■ **EXERCISE**
Count how many lines below include the string "Cmmm". Only that number should appear in the reply.

- Opening Delimiter -

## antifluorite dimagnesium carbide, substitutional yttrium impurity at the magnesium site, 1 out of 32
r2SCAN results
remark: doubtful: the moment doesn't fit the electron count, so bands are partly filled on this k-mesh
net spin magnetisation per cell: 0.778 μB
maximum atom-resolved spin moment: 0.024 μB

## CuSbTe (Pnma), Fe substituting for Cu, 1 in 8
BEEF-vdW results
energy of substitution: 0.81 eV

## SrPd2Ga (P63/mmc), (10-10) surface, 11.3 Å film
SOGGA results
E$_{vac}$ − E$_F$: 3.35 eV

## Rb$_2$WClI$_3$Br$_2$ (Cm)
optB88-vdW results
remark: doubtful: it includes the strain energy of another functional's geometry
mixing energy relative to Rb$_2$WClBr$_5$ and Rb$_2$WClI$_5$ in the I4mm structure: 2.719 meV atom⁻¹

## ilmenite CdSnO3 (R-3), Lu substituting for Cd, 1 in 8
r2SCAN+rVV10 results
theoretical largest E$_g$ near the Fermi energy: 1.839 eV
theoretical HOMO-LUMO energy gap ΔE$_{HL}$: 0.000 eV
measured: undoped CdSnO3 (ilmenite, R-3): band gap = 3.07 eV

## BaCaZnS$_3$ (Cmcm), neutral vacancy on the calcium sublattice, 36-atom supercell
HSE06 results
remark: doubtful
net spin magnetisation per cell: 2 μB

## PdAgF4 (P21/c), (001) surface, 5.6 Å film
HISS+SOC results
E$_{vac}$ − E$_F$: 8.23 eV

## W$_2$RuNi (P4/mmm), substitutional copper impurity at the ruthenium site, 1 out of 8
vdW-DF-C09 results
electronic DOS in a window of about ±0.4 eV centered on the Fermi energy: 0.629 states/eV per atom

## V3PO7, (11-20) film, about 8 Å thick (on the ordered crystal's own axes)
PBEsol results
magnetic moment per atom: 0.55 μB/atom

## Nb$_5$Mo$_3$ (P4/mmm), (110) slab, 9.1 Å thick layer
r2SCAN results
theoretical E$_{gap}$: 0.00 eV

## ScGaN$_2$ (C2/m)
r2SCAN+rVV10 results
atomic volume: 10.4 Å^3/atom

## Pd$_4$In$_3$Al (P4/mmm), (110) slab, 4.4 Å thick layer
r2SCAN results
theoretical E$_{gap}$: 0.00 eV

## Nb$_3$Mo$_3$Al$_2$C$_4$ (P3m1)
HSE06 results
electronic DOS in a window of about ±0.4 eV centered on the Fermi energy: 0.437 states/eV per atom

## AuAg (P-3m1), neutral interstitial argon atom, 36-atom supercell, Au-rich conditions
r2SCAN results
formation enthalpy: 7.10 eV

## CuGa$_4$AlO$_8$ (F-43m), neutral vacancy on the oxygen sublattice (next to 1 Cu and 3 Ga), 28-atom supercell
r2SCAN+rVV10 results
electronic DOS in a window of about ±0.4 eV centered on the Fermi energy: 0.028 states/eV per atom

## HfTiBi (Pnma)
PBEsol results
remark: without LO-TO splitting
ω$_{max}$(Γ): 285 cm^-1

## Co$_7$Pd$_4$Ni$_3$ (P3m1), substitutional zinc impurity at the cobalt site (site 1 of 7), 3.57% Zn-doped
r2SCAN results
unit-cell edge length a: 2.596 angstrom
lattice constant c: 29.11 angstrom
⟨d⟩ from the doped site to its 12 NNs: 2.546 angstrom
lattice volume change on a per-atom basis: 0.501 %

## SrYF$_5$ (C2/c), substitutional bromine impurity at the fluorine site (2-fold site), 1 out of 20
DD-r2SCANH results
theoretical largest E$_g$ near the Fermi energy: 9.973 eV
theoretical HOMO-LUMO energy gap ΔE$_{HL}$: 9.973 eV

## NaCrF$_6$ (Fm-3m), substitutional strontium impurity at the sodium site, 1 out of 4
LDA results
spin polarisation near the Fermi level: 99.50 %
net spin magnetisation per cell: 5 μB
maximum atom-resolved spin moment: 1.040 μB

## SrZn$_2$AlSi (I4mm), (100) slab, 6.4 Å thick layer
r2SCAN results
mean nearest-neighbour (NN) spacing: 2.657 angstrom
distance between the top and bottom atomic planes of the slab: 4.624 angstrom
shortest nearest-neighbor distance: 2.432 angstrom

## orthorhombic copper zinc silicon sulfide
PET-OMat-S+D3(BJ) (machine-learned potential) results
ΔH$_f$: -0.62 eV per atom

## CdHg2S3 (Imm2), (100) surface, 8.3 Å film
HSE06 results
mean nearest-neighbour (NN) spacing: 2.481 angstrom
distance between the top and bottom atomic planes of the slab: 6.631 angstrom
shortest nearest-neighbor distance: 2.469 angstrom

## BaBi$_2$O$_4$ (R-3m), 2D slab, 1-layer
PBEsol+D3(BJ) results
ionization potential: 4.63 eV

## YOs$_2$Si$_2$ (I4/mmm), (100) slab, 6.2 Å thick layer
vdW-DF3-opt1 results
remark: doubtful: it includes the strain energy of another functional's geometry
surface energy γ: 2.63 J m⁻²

- Closing Delimiter -
- Opening Delimiter -

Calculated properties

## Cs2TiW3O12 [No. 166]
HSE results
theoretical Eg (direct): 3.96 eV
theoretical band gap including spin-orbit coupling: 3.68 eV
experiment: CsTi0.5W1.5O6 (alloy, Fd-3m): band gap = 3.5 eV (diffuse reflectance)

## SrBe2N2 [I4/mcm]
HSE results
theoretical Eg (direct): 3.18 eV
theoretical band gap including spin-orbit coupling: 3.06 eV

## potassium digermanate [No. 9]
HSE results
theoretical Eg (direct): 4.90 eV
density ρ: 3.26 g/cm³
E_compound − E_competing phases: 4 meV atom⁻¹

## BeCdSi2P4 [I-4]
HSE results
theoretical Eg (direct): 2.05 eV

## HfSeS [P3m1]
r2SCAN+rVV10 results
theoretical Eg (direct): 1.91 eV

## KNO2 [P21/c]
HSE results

- Closing Delimiter -
- Opening Delimiter -

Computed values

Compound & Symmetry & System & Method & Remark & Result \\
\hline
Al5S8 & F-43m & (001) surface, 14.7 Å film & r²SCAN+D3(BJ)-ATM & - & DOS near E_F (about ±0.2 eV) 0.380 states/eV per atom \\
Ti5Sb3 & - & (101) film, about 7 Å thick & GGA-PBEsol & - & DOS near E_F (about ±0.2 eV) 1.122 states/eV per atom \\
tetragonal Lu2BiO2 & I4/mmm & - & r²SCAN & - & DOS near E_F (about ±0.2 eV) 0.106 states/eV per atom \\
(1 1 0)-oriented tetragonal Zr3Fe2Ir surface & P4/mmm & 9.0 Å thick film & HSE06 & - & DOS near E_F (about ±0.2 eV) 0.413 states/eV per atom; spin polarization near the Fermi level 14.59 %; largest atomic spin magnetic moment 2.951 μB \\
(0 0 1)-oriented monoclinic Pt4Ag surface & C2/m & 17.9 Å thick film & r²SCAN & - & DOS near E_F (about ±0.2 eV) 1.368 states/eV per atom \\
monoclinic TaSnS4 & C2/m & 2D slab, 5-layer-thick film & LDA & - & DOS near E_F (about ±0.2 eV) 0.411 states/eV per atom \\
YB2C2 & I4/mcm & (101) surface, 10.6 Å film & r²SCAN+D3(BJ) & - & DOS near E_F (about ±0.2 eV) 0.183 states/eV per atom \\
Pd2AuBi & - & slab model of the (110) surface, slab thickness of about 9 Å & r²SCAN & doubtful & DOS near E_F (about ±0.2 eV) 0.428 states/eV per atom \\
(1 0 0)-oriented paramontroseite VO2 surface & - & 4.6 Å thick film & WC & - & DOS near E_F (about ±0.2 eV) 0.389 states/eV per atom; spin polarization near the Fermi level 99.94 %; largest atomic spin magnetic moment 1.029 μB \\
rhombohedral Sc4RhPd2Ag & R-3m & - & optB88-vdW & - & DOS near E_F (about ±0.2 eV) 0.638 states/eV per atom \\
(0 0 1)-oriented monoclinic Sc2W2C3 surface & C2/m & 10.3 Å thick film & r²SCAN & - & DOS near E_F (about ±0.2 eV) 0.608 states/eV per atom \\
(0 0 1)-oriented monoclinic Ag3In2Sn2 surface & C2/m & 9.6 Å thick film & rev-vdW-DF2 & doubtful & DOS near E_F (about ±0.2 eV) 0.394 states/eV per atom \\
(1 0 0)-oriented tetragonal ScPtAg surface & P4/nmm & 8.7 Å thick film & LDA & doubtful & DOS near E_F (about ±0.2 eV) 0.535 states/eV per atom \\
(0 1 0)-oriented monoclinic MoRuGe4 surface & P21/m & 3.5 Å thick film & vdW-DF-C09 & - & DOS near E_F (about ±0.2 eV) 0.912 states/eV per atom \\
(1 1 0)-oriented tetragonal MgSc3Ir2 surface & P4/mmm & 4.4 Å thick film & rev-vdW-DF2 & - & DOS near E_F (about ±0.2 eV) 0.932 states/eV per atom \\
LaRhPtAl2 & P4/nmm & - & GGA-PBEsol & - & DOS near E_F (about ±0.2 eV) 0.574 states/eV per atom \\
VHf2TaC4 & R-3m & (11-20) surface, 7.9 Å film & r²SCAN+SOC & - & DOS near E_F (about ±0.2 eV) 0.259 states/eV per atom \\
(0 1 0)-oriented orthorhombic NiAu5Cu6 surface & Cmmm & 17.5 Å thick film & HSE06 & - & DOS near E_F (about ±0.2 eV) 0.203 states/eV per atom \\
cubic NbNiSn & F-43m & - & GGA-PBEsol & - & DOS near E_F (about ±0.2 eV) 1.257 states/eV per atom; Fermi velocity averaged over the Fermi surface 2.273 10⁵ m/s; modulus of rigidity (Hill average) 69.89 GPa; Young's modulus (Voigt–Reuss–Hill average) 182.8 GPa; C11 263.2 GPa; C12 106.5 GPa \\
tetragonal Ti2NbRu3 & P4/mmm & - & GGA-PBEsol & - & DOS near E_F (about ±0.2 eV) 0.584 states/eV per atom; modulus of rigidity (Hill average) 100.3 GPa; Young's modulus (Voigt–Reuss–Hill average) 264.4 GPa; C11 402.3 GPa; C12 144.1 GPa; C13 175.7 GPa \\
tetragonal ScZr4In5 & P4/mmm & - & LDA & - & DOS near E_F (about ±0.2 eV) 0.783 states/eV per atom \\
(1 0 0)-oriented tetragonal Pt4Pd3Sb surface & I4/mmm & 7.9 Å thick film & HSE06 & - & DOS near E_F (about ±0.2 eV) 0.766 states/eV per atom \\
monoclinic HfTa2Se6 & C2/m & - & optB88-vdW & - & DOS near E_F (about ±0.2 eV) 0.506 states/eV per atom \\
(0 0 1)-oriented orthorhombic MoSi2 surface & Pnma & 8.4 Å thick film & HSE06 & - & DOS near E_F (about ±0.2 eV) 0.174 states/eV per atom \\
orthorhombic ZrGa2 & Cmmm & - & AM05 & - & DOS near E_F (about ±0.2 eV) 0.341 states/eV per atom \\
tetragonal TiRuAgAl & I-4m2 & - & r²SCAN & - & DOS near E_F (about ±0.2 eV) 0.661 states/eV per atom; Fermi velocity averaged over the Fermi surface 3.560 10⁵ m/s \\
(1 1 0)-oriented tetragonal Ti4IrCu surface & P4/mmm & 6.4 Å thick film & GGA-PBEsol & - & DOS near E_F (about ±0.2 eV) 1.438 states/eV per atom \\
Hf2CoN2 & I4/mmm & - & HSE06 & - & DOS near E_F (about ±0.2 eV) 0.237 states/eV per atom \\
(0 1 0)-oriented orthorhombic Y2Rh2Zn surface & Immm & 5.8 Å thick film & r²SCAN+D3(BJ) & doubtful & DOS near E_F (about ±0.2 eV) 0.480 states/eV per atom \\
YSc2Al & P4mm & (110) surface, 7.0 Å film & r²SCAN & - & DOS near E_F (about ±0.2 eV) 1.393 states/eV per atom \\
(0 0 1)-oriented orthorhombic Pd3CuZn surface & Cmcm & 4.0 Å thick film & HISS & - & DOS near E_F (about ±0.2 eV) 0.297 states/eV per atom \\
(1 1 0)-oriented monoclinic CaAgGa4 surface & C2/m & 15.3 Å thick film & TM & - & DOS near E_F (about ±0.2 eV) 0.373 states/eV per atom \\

- Closing Delimiter -

■ **EXERCISE ANSWER**
2